The Minority in Parliament will resist any attempts by the Electoral Commission (EC) to cancel the use of indelible ink during the 2024 polls, Dr Cassiel Ato Baah Fordon, the Minority Leader, said on Tuesday.

In his welcome address in Parliament, Dr Forson said: “Mr Speaker, we will not countenance the elimination of indelible ink from the electoral process. We will not! Read my lips, we will not! Touch wood, we will not.”

He explained that the use of indelible ink during elections had been proven to be time-tested for identifying persons who had cast their ballots, adding that it would be wrong on the EC’s part to eliminate it.

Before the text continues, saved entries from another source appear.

According to r2SCAN, yttrium silver silicide (Y3Ag4Si4) (No. 71) has a share of sunlight that a flat surface absorbs of 51 %, a plasmonic quality −ε1/ε2 at 300 nm of 0.17, a reflectance at 300 nm of 47 %, a transmittance of daylight through a film 10 nm thick of 24 % and a contrast of the reflectance between polarisations at 300 nm of 3 points.
At the r2SCAN level, calcium platinum phosphide (CaPtP) (No. 187) shows a share of sunlight that a flat surface absorbs of 46 %, a plasmonic quality −ε1/ε2 at 800 nm of 0.54, a reflectance at 800 nm of 56 %, a transmittance of daylight through a film 10 nm thick of 58 %, a contrast of the reflectance between polarisations at 800 nm of 54 points and a ratio of the second-greatest to the greatest of the three principal plasma energies of 1.
According to r2SCAN, MoSi2-type Ti2Pd (No. 139) has a share of sunlight that a flat surface absorbs of 39 %, a plasmonic quality −ε1/ε2 at 633 nm of 0.20, a reflectance at 633 nm of 62 %, a transmittance of daylight through a film 10 nm thick of 19 %, a contrast of the reflectance between polarisations at 633 nm of 16 points and a ratio of the second-greatest to the greatest of the three principal plasma energies of 1.
According to r²SCAN+rVV10, palladium bismuth telluride (Pd2BiTe) (No. 187) has a share of sunlight that a flat surface absorbs of 30 %, a plasmonic quality −ε1/ε2 at 633 nm of 0.82 and a reflectance at 633 nm of 70 %.
At the r2SCAN level, strontium aluminum silicide (SrAlSi) (No. 187) shows a share of sunlight that a flat surface absorbs of 58 %, a plasmonic quality −ε1/ε2 at 633 nm of 0.00, a reflectance at 633 nm of 31 % and a transmittance of daylight through a film 10 nm thick of 42 %.
According to PBEsol, niobium ruthenium boride (NbRuB3) (No. 63) (wavelength: 450, thickness: 10) has a share of sunlight that a flat surface absorbs of 41 %, a transmittance of daylight through a film 10 nm thick of 17 %, a width of the hyperbolic range of photon energy of 0.00 eV and a contrast of the reflectance between polarisations at 450 nm of 9 points.
According to r2SCAN, tantalum tungsten boride (TaWB3) (No. 63) has a share of sunlight that a flat surface absorbs of 31 %, a plasmonic quality −ε1/ε2 at 450 nm of 0.49, a reflectance at 450 nm of 59 % and a contrast of the reflectance between polarisations at 450 nm of 6 points.
At the r2SCAN level, yttrium cobalt boride (YCo2B2) (No. 139) shows a share of sunlight that a flat surface absorbs of 48 %, a transmittance of daylight through a film 200 nm thick of 0.0 % and a ratio of the second-greatest to the greatest of the three principal plasma energies of 0.77.
According to r2SCAN, NiSb2 (Pa-3) has a share of sunlight that a flat surface absorbs of 36 %, a plasmonic quality −ε1/ε2 at 633 nm of 0.05, a reflectance at 633 nm of 66 %, a transmittance of daylight through a film 10 nm thick of 11 %, a contrast of the reflectance between polarisations at 633 nm of 0 points and a mean ε2 of the transitions between bands from 800 to 2500 nm of 44.8.
At the r2SCAN level, barium beryllium silicide (BaBe2Si2) (No. 139) shows a share of sunlight that a flat surface absorbs of 54 %, a plasmonic quality −ε1/ε2 at 633 nm of 0.00, a reflectance at 633 nm of 41 %, a transmittance of daylight through a film 10 nm thick of 29 %, a contrast of the reflectance between polarisations at 633 nm of 3 points and a ratio of the second-greatest to the greatest of the three principal plasma energies of 1.
At the r2SCAN level, yttrium platinum boride (YPt2B) (No. 180) shows a share of sunlight that a flat surface absorbs of 47 %, a plasmonic quality −ε1/ε2 at 633 nm of 0.00, a reflectance at 633 nm of 51 % and a transmittance of daylight through a film 10 nm thick of 26 %.
According to r2SCAN, Ni2SbTe2 (P63/mmc) has a share of sunlight that a flat surface absorbs of 44 %, a plasmonic quality −ε1/ε2 at 350 nm of 0.30, a reflectance at 350 nm of 49 %, a transmittance of daylight through a film 10 nm thick of 22 %, a contrast of the reflectance between polarisations at 350 nm of 3 points and a ratio of the second-greatest to the greatest of the three principal plasma energies of 1.
According to r²SCAN+D4, ThSbTe (P4/nmm) has a share of sunlight that a flat surface absorbs of 55 % and a contrast of the reflectance between polarisations at 1064 nm of 33 points.
At the r2SCAN level, lutetium platinum phosphide (LuPtP) (No. 187) shows a share of sunlight that a flat surface absorbs of 52 %, a plasmonic quality −ε1/ε2 at 633 nm of 0.00, a reflectance at 633 nm of 46 %, a transmittance of daylight through a film 10 nm thick of 35 % and a contrast of the reflectance between polarisations at 633 nm of 15 points.
According to r2SCAN, intermetallic CaMgAl4 (No. 216) has a share of sunlight that a flat surface absorbs of 25 %, a plasmonic quality −ε1/ε2 at 633 nm of 0.36, a reflectance at 633 nm of 64 %, a transmittance of daylight through a film 10 nm thick of 15 %, a contrast of the reflectance between polarisations at 633 nm of 0 points and a ratio of the second-greatest to the greatest of the three principal plasma energies of 1.
At the r2SCAN level, intermetallic CaZnIn (No. 194) shows a share of sunlight that a flat surface absorbs of 36 %, a plasmonic quality −ε1/ε2 at 633 nm of 0.56, a reflectance at 633 nm of 68 %, a transmittance of daylight through a film 10 nm thick of 31 %, a contrast of the reflectance between polarisations at 633 nm of 5 points and a mean ε2 of the transitions between bands from 800 to 2500 nm of 16.2.
At the r2SCAN level, calcium aluminum boride (CaAlB4) (No. 191) shows a share of sunlight that a flat surface absorbs of 52 %, a plasmonic quality −ε1/ε2 at 800 nm of 0.33, a reflectance at 800 nm of 53 %, a transmittance of daylight through a film 10 nm thick of 54 % and a contrast of the reflectance between polarisations at 800 nm of 5 points.
According to r²SCAN+rVV10, ReIn3P2 (P-6m2) has a share of sunlight that a flat surface absorbs of 31 %, a plasmonic quality −ε1/ε2 at 633 nm of 0.40 and a reflectance at 633 nm of 68 %.
At the r²SCAN+rVV10 level, lithium thallium nitride (Li3TlN) (No. 156) shows a share of sunlight that a flat surface absorbs of 44 %, a plasmonic quality −ε1/ε2 at 1550 nm of 0.00, a reflectance at 1550 nm of 39 % and a contrast of the reflectance between polarisations at 1550 nm of 10 points.
At the r²SCAN+rVV10 level, barium platinum zinc arsenide (Ba3Pt2Zn2As4) (No. 164) shows a share of sunlight that a flat surface absorbs of 60 %.
At the r²SCAN+rVV10 level, intermetallic Li2Mg2Pt (No. 166) shows a share of sunlight that a flat surface absorbs of 26 %.
At the r²SCAN+rVV10 level, intermetallic MgZrRu2 (No. 225) shows a share of sunlight that a flat surface absorbs of 36 %, a plasmonic quality −ε1/ε2 at 633 nm of 0.38, a reflectance at 633 nm of 44 %, a transmittance of daylight through a film 10 nm thick of 44 %, a contrast of the reflectance between polarisations at 633 nm of 0 points and a mean ε2 of the transitions between bands from 800 to 2500 nm of 60.0.
At the r2SCAN level, tantalum rhodium phosphide (TaRhP) (No. 62) shows a share of sunlight that a flat surface absorbs of 48 %, a plasmonic quality −ε1/ε2 at 633 nm of 0.00, a reflectance at 633 nm of 53 %, a transmittance of daylight through a film 10 nm thick of 20 % and a contrast of the reflectance between polarisations at 633 nm of 5 points.
According to r²SCAN+rVV10, Ag3O (P-31m) has a share of sunlight that a flat surface absorbs of 60 %, a plasmonic quality −ε1/ε2 at 633 nm of 0.00, a reflectance at 633 nm of 39 % and a contrast of the reflectance between polarisations at 633 nm of 4 points.
According to r2SCAN, scandium nickel silicide (ScNi2Si2) (No. 139) has a share of sunlight that a flat surface absorbs of 42 %, a plasmonic quality −ε1/ε2 at 633 nm of 0.09, a reflectance at 633 nm of 48 %, a contrast of the reflectance between polarisations at 633 nm of 11 points and a ratio of the second-greatest to the greatest of the three principal plasma energies of 0.72.
At the r2SCAN level, intermetallic YNiAl (No. 189) shows a share of sunlight that a flat surface absorbs of 41 %, a plasmonic quality −ε1/ε2 at 633 nm of 0.00, a reflectance at 633 nm of 52 %, a transmittance of daylight through a film 10 nm thick of 22 %, a contrast of the reflectance between polarisations at 633 nm of 8 points and a mean ε2 of the transitions between bands from 800 to 2500 nm of 28.8.
According to r2SCAN, Nb2Se (P4/nmm) has a share of sunlight that a flat surface absorbs of 45 %, a transmittance of daylight through a film 200 nm thick of 0.0 %, a reflectance at 633 nm of 53 %, a plasmonic quality −ε1/ε2 at 633 nm of 0.00 and a contrast of the reflectance between polarisations at 633 nm of 6 points.
According to r2SCAN, barium rhodium silicide (BaRhSi3) (No. 107) has a share of sunlight that a flat surface absorbs of 39 %, a plasmonic quality −ε1/ε2 at 633 nm of 0.60, a reflectance at 633 nm of 59 %, a transmittance of daylight through a film 10 nm thick of 38 %, a contrast of the reflectance between polarisations at 633 nm of 31 points and a mean ε2 of the transitions between bands from 800 to 2500 nm of 50.5.
According to r2SCAN, intermetallic Sc2PdAu (No. 225) has a share of sunlight that a flat surface absorbs of 38 %, a plasmonic quality −ε1/ε2 at 633 nm of 0.90, a reflectance at 633 nm of 57 %, a transmittance of daylight through a film 10 nm thick of 65 %, a contrast of the reflectance between polarisations at 633 nm of 0 points and a ratio of the second-greatest to the greatest of the three principal plasma energies of 1.
At the r2SCAN level, intermetallic Sc2TiPt3 (No. 71) shows a share of sunlight that a flat surface absorbs of 45 %, a plasmonic quality −ε1/ε2 at 633 nm of 0.00, a reflectance at 633 nm of 51 %, a transmittance of daylight through a film 10 nm thick of 24 %, a contrast of the reflectance between polarisations at 633 nm of 10 points and a ratio of the second-greatest to the greatest of the three principal plasma energies of 0.67.
According to r2SCAN, PuB6 (Pm-3m) has a share of sunlight that a flat surface absorbs of 59 %, a plasmonic quality −ε1/ε2 at 555 nm of 0.00, a reflectance at 555 nm of 31 %, a transmittance of daylight through a film 10 nm thick of 48 %, a contrast of the reflectance between polarisations at 555 nm of 4 points and a ratio of the second-greatest to the greatest of the three principal plasma energies of 1.
At the r2SCAN level, C15b MgCu4Sn shows a share of sunlight that a flat surface absorbs of 33 %, a plasmonic quality −ε1/ε2 at 555 nm of 0.77, a reflectance at 555 nm of 73 %, a transmittance of daylight through a film 10 nm thick of 14 %, a contrast of the reflectance between polarisations at 555 nm of 0 points and a ratio of the second-greatest to the greatest of the three principal plasma energies of 1.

The EC is alleged to have announced plans to scrap the ink, traditionally applied to voters’ fingers to prevent multiple voting, in replacement of a more “modern” verification method.

It is reported that Madam Jean Mensa, the Chairperson of the EC, announced that in the district-level election and subsequent polls, there would be no need for indelible ink as part of efforts to improve the electoral process.

Subsequently, the National Democratic Congress and other stakeholders have kicked against this decision.

Dr Forson told Parliament that the Indelible ink had not only become a feature of Ghana’s elections in the Fourth Republic, but also a time-tested method for easy identification of persons who had already voted, therefore, helping to prevent multiple voting.

“Mr Speaker, the truth of the matter is that the use of indelible ink in our electoral process does not harm the conduct of free and fair elections in Ghana. Indelible ink adds another layer to the integrity of elections by ensuring that voters are visibly, transparently, and physically verified in addition to biometric verification,” he said.

The Eighth Parliament of the Fourth Republic of Ghana took office on January 7, 2021.

Parliament reconvened on Tuesday, February 6, 2024, after the Christmas recess to begin the final year of its four-year tenure.